ACTION ITEM: Which three kinds of women does the Manushi editorial name when it asks what happens to a woman "when her marriage crumbles"? List them all.

SELECTED TEXT:
....

Manushi Editorial
But is it possible to talk of women as an undifferential mass? Isn't
life very different for a tribal woman, a Dalit woman in rural India,
a factory worker, a clerk, a doctor, a university student, a middle
class or working class housewife, an air hostess, a nurse, a woman in
purdah, or a woman prostitute?
Yes, there are a lot of factors dividing women from each other -
class, caste, religion, race, education (or the lack of it), one's
field of work 9in the house or out of it) and many other complex
historical forces. Yet if we look at the nature and basis of women's
oppression, we discover that our sex determines our common predicament
in a very fundamental way.
Right from childhood, marriage is posed as the "be-all and end-all" of
a woman's life. Women marry - but under what conditions? With how much
freedom of choice? Why does marriage turn out to be such an unequal
affair between a man and a woman? And what happens to a woman when her
marriage crumbles - as a widow, deserted wife or divorcee?
Whether we work outside the home or not, the burden of housework and
child-care falls upon us. For millions of women in this country, the
drudgery starts from childhood, when they should be at school and
playing. We toil with our mothers so that the family can be fed and -
perhaps - a brother can go to school. The result? We are two-thirds of
India's illiterates.

....

DATA BELOW:
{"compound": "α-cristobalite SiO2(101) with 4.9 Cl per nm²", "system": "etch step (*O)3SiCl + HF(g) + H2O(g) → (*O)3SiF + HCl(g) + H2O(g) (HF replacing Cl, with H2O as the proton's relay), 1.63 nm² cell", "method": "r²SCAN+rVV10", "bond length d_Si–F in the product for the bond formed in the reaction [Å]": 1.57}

....

THE ANSWER:
- widow
- deserted wife
- divorcee